- [Your goal]
All that should come back is the lines of the data below from the one containing "Ge₂NiY (1 0" to the one containing "Hf₅BN₄ (I4/m), P", inclusive, exactly as they stand.

- [The data]
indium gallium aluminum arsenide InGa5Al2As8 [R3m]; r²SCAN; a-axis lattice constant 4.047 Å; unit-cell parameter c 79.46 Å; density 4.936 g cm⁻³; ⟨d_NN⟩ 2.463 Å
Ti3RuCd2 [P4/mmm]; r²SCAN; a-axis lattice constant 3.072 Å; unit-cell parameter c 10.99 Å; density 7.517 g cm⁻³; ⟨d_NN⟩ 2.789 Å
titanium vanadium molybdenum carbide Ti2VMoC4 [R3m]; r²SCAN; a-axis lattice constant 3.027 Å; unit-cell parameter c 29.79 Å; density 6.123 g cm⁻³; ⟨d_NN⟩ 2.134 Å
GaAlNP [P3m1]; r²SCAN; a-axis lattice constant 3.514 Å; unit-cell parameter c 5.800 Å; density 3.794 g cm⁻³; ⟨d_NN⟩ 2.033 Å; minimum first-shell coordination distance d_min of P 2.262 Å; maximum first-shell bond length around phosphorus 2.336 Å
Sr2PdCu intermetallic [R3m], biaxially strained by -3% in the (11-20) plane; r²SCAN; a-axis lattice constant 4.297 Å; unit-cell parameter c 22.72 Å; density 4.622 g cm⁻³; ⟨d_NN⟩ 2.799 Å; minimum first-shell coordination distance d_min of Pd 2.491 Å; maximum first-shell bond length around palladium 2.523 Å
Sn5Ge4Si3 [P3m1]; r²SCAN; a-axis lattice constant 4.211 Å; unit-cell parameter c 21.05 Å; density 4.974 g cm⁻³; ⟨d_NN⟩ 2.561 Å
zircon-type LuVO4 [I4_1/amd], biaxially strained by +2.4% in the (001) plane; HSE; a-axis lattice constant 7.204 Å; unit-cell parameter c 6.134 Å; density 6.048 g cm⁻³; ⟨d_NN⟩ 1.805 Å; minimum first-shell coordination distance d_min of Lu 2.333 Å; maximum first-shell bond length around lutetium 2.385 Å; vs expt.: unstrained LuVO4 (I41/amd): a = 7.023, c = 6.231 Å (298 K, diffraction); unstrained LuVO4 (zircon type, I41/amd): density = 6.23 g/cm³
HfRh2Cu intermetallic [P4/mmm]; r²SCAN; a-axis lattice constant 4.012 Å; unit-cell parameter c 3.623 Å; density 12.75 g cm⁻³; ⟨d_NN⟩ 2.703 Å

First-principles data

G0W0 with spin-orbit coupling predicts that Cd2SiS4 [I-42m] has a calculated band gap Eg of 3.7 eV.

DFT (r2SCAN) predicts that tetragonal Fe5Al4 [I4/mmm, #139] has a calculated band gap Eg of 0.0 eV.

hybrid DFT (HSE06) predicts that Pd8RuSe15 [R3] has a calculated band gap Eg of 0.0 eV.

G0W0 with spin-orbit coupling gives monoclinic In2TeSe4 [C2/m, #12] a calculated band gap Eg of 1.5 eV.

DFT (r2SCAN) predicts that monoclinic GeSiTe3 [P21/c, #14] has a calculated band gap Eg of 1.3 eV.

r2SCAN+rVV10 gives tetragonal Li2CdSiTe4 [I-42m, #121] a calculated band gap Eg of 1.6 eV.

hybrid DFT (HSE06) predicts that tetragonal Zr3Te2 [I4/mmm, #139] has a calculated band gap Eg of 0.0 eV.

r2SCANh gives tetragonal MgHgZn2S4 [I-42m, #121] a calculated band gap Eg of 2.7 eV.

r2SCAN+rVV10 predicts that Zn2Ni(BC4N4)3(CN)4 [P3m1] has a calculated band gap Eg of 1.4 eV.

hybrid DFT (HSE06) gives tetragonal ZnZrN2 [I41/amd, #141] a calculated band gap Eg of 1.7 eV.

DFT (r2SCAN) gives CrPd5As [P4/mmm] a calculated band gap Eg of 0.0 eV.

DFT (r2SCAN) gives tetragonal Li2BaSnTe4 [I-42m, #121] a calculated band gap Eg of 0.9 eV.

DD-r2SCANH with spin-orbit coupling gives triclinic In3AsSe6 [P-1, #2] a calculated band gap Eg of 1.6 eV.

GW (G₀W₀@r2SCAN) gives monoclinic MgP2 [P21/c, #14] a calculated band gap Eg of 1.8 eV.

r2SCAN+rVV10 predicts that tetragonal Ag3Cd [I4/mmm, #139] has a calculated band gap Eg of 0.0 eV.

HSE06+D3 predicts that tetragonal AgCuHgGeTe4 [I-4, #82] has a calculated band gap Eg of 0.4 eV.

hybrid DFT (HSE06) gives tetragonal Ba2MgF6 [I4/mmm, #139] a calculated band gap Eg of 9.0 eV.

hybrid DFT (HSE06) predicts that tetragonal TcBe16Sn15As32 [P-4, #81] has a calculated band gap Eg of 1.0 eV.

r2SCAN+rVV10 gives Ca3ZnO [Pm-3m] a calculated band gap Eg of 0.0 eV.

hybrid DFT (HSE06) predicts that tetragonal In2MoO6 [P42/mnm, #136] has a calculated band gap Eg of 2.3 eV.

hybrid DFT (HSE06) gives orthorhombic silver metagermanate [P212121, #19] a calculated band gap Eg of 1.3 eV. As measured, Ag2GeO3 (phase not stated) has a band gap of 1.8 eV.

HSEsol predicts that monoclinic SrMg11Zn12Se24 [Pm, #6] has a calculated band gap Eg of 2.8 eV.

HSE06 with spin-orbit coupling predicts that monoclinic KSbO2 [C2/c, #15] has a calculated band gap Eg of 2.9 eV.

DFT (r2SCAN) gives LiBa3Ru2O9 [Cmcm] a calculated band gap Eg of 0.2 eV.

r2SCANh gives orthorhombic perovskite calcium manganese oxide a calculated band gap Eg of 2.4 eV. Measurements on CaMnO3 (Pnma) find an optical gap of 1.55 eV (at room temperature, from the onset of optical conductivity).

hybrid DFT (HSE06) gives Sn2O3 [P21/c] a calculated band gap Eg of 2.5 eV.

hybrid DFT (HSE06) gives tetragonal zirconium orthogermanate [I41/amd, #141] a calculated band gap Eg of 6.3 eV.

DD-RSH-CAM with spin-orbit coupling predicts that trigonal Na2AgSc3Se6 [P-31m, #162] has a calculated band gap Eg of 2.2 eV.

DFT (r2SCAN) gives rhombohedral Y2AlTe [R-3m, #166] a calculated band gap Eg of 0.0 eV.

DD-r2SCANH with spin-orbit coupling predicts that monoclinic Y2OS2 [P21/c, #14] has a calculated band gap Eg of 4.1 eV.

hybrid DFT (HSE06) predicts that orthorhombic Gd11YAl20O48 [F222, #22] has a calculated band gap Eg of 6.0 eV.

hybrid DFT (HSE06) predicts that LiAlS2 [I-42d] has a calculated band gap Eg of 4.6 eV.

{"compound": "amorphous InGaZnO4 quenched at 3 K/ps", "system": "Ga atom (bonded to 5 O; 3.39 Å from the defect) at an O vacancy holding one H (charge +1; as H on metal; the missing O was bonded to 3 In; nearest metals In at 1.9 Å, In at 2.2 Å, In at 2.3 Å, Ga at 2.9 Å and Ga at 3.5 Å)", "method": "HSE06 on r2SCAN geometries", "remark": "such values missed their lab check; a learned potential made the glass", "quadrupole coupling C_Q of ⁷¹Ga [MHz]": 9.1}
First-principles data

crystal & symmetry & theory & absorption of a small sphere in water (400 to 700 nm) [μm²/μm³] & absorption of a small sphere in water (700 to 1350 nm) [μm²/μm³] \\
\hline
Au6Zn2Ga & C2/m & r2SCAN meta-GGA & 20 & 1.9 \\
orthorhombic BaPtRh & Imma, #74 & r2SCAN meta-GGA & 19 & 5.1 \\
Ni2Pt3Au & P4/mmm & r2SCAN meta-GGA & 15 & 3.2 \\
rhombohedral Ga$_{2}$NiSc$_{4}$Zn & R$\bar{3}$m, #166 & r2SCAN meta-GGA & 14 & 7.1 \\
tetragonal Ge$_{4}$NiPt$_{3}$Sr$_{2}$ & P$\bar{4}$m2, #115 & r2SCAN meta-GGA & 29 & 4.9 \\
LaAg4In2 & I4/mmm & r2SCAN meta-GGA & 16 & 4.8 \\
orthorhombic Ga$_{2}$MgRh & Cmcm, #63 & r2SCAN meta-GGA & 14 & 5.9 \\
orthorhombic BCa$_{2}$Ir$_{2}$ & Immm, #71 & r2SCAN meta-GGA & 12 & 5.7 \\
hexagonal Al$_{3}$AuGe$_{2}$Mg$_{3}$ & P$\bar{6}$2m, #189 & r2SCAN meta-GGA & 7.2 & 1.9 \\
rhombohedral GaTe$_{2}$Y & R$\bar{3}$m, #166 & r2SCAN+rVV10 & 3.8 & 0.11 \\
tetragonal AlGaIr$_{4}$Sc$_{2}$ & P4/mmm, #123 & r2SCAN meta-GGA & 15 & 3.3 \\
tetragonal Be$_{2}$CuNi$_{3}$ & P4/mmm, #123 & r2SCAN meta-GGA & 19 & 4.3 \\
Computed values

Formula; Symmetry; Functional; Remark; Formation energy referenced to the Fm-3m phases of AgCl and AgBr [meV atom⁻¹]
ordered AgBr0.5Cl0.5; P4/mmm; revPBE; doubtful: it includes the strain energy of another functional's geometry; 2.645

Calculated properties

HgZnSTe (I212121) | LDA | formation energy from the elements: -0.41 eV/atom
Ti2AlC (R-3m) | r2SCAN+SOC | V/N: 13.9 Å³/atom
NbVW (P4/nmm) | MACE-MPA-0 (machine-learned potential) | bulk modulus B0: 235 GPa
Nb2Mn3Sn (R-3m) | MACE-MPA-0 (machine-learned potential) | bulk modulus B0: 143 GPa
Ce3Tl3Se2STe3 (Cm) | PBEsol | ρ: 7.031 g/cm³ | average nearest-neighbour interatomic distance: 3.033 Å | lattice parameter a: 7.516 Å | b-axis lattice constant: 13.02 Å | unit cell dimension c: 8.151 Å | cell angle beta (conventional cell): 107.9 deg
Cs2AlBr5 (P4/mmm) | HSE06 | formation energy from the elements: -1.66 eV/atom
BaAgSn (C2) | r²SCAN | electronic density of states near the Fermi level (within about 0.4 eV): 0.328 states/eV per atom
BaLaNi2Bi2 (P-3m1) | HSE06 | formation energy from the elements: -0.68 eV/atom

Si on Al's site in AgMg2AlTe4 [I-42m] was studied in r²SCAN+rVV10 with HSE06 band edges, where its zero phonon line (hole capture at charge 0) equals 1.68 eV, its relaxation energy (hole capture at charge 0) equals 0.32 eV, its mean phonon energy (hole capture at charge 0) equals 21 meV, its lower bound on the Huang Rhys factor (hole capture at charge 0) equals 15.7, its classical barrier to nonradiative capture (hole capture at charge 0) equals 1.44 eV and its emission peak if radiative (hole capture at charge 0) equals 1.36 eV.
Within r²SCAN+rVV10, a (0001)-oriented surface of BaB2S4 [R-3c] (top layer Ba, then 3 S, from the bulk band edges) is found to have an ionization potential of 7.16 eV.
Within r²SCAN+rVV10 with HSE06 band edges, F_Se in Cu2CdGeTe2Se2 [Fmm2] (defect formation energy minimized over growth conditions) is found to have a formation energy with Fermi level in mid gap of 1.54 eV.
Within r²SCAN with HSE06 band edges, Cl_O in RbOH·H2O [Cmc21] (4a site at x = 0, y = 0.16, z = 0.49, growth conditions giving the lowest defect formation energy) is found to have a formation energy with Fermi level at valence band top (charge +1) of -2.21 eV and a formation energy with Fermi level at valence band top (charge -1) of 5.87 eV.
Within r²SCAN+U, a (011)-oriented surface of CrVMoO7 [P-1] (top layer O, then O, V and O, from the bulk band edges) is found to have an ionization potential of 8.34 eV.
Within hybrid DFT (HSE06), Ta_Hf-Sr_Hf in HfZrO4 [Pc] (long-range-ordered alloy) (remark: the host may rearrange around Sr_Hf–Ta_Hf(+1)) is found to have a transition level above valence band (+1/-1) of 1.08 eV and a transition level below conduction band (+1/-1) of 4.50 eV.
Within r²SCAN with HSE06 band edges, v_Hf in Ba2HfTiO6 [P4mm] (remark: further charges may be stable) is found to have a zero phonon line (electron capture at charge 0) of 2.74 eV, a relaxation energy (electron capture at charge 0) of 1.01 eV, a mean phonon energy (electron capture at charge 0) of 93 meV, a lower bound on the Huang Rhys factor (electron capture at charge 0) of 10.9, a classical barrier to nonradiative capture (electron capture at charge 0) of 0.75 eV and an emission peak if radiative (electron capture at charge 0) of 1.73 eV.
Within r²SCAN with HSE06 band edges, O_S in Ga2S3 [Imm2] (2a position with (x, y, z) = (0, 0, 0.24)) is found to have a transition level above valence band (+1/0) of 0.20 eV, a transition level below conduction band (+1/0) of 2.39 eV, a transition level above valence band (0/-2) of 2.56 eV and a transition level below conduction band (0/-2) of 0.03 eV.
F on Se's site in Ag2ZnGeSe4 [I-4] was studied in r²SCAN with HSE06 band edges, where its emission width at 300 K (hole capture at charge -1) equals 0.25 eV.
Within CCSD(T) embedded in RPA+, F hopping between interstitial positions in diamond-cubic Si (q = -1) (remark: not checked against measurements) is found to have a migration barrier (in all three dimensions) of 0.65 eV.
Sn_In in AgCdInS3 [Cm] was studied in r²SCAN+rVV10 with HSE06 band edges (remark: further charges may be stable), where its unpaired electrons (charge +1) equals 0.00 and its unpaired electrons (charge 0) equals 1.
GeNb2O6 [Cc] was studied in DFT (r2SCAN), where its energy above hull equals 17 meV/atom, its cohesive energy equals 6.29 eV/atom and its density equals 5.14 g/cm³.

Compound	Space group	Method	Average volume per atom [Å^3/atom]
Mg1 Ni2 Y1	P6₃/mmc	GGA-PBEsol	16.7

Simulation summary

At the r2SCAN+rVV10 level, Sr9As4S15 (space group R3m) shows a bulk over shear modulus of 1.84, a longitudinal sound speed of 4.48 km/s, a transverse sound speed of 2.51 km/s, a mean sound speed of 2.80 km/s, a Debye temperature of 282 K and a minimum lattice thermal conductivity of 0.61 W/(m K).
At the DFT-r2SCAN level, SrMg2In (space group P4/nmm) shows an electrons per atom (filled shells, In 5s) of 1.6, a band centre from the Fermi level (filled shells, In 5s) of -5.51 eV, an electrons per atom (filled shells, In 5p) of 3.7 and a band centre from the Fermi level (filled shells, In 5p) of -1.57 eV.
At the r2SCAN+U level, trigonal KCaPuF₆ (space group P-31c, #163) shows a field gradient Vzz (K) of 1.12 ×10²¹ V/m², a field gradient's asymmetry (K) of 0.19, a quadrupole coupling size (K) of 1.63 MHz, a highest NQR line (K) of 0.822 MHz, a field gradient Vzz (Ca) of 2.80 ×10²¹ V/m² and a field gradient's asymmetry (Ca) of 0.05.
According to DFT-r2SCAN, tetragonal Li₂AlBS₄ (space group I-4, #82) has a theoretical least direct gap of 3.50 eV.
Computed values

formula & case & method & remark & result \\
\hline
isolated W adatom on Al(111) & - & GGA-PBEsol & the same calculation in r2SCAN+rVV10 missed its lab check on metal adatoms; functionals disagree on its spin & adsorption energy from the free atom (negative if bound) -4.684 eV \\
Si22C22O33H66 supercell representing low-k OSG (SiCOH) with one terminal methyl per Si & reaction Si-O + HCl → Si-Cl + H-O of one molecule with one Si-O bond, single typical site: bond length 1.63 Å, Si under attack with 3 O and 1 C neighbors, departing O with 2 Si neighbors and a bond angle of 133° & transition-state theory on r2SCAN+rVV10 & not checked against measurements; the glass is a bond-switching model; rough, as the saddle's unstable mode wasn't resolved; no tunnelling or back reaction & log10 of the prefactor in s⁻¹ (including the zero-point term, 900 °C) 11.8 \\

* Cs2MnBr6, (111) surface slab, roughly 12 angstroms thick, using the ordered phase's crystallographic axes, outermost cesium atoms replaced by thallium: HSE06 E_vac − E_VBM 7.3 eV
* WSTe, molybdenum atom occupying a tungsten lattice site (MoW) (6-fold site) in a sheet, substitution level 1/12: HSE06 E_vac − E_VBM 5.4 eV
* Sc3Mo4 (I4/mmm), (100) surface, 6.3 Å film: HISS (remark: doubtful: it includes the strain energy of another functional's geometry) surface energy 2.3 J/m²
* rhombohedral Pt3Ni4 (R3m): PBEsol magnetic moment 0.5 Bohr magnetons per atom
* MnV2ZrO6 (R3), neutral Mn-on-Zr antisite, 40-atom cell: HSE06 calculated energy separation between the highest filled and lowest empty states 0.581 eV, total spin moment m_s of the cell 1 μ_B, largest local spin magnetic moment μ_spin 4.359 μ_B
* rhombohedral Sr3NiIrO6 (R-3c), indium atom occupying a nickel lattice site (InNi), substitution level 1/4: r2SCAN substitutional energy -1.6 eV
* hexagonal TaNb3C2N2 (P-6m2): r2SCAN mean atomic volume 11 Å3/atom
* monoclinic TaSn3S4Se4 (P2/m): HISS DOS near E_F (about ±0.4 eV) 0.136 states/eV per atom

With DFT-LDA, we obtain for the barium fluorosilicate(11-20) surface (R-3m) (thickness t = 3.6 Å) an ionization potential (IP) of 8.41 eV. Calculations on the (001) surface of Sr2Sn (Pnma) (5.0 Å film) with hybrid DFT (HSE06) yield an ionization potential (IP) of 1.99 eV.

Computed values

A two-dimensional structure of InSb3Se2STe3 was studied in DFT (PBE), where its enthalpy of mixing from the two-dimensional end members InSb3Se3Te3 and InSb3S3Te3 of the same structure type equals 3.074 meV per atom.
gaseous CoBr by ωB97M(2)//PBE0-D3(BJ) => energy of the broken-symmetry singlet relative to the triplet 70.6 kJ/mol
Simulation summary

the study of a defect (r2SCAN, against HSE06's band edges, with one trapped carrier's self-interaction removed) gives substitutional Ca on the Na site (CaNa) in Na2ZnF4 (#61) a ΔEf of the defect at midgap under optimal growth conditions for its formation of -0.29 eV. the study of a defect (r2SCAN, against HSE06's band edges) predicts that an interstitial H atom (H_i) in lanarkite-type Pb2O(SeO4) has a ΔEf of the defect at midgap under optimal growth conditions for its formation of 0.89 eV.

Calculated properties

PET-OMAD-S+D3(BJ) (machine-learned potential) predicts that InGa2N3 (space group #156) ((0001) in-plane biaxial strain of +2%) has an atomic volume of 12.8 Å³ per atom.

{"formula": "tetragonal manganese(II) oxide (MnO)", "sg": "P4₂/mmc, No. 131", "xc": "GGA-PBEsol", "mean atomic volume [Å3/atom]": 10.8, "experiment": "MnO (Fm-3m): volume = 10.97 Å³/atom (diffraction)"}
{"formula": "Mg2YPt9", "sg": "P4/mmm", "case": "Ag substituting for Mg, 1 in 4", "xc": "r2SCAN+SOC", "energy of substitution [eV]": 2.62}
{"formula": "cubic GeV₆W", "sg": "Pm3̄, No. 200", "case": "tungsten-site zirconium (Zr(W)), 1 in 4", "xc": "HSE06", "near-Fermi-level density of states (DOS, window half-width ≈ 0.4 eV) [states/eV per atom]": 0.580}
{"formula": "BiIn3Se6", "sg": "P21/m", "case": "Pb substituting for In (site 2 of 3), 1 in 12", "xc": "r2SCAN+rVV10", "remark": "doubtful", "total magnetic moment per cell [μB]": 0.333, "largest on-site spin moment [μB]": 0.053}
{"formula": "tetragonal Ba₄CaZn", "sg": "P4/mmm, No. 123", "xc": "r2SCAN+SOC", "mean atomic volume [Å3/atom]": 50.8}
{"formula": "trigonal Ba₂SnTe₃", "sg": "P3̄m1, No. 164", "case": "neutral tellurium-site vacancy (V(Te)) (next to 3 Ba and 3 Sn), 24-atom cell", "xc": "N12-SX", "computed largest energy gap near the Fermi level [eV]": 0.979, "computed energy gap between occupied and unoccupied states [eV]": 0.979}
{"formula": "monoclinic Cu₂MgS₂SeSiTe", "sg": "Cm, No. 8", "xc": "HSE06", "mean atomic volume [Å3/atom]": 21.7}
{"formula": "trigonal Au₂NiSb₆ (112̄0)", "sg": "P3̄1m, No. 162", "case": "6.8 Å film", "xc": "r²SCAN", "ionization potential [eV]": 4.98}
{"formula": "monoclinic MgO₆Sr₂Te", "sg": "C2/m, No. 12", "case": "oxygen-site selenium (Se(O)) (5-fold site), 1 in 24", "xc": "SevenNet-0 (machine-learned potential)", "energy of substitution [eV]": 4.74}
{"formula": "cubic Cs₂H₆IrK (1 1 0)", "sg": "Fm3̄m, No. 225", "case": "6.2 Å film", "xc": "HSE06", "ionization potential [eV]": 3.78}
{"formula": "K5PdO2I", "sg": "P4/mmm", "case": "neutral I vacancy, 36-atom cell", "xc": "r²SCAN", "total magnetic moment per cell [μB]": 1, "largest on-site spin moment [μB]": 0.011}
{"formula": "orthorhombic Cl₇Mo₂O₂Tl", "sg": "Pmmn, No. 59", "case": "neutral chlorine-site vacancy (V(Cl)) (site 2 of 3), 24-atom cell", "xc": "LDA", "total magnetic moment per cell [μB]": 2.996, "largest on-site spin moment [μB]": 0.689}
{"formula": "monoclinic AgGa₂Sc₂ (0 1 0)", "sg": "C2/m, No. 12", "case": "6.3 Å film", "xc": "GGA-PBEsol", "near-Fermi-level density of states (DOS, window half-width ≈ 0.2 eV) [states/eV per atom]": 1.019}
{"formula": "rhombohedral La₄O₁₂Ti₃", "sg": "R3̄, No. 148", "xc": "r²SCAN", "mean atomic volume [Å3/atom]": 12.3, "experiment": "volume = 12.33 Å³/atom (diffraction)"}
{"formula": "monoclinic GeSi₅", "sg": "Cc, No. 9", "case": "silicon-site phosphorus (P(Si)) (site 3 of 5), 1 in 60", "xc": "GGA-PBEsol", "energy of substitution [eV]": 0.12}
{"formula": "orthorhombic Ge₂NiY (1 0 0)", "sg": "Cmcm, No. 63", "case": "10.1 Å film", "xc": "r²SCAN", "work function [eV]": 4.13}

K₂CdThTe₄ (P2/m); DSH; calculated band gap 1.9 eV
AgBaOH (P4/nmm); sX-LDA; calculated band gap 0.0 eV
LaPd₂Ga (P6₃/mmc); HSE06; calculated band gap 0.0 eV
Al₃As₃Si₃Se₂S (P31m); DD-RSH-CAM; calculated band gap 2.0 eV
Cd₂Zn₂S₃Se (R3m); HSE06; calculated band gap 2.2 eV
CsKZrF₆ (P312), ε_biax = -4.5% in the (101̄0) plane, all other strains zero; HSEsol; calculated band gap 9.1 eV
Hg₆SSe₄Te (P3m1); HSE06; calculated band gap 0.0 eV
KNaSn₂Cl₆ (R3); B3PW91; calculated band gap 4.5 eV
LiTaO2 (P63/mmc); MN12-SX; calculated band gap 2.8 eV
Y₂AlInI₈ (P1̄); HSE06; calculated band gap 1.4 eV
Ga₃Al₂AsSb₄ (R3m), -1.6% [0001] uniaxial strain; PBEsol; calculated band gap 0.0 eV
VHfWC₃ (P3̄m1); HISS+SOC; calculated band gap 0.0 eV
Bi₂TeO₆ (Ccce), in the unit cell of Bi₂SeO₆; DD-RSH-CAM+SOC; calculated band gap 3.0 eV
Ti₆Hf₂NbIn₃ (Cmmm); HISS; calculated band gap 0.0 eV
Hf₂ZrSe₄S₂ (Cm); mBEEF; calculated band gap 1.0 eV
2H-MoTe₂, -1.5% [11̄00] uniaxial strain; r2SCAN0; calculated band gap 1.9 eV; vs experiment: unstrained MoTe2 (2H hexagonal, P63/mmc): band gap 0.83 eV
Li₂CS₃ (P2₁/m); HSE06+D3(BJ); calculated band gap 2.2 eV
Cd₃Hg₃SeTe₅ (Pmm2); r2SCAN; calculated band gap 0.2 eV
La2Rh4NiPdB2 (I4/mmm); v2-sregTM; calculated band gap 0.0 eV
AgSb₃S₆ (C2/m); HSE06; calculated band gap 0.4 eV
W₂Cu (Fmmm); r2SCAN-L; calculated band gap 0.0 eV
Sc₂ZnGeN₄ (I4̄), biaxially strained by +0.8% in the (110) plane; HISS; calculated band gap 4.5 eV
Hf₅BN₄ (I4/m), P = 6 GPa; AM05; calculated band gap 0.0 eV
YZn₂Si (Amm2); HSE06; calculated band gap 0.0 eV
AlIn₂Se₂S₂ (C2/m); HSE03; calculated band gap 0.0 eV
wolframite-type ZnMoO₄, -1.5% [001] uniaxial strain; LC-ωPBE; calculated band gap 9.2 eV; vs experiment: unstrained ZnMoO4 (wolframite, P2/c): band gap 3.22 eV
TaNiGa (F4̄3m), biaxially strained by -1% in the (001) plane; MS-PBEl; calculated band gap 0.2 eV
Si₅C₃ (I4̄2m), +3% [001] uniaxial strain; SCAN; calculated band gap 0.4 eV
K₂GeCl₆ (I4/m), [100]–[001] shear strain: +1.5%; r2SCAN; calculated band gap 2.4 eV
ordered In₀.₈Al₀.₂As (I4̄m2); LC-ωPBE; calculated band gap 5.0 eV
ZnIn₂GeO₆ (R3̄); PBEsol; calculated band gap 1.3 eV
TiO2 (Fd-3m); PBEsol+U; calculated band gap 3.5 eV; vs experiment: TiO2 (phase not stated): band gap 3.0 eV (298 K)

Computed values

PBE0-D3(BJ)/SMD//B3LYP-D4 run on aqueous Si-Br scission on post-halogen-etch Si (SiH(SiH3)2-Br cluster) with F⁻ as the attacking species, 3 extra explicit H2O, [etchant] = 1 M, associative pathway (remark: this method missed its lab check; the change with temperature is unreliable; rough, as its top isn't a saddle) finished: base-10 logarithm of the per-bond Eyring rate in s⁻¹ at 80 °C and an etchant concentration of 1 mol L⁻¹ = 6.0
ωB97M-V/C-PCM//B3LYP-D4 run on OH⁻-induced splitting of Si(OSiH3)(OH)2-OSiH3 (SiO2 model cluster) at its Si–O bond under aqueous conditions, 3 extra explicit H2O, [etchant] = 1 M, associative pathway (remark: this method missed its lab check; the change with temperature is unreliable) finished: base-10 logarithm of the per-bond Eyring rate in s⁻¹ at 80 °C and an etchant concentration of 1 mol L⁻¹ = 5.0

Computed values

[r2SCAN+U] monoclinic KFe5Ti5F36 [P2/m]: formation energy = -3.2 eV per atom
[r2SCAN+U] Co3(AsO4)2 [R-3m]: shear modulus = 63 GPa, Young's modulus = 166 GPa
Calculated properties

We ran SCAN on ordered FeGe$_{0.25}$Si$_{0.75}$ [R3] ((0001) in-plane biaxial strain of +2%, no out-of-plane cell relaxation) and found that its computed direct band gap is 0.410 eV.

- [Solved exercise]
{"formula": "orthorhombic Ge₂NiY (1 0 0)", "sg": "Cmcm, No. 63", "case": "10.1 Å film", "xc": "r²SCAN", "work function [eV]": 4.13}

K₂CdThTe₄ (P2/m); DSH; calculated band gap 1.9 eV
AgBaOH (P4/nmm); sX-LDA; calculated band gap 0.0 eV
LaPd₂Ga (P6₃/mmc); HSE06; calculated band gap 0.0 eV
Al₃As₃Si₃Se₂S (P31m); DD-RSH-CAM; calculated band gap 2.0 eV
Cd₂Zn₂S₃Se (R3m); HSE06; calculated band gap 2.2 eV
CsKZrF₆ (P312), ε_biax = -4.5% in the (101̄0) plane, all other strains zero; HSEsol; calculated band gap 9.1 eV
Hg₆SSe₄Te (P3m1); HSE06; calculated band gap 0.0 eV
KNaSn₂Cl₆ (R3); B3PW91; calculated band gap 4.5 eV
LiTaO2 (P63/mmc); MN12-SX; calculated band gap 2.8 eV
Y₂AlInI₈ (P1̄); HSE06; calculated band gap 1.4 eV
Ga₃Al₂AsSb₄ (R3m), -1.6% [0001] uniaxial strain; PBEsol; calculated band gap 0.0 eV
VHfWC₃ (P3̄m1); HISS+SOC; calculated band gap 0.0 eV
Bi₂TeO₆ (Ccce), in the unit cell of Bi₂SeO₆; DD-RSH-CAM+SOC; calculated band gap 3.0 eV
Ti₆Hf₂NbIn₃ (Cmmm); HISS; calculated band gap 0.0 eV
Hf₂ZrSe₄S₂ (Cm); mBEEF; calculated band gap 1.0 eV
2H-MoTe₂, -1.5% [11̄00] uniaxial strain; r2SCAN0; calculated band gap 1.9 eV; vs experiment: unstrained MoTe2 (2H hexagonal, P63/mmc): band gap 0.83 eV
Li₂CS₃ (P2₁/m); HSE06+D3(BJ); calculated band gap 2.2 eV
Cd₃Hg₃SeTe₅ (Pmm2); r2SCAN; calculated band gap 0.2 eV
La2Rh4NiPdB2 (I4/mmm); v2-sregTM; calculated band gap 0.0 eV
AgSb₃S₆ (C2/m); HSE06; calculated band gap 0.4 eV
W₂Cu (Fmmm); r2SCAN-L; calculated band gap 0.0 eV
Sc₂ZnGeN₄ (I4̄), biaxially strained by +0.8% in the (110) plane; HISS; calculated band gap 4.5 eV
Hf₅BN₄ (I4/m), P = 6 GPa; AM05; calculated band gap 0.0 eV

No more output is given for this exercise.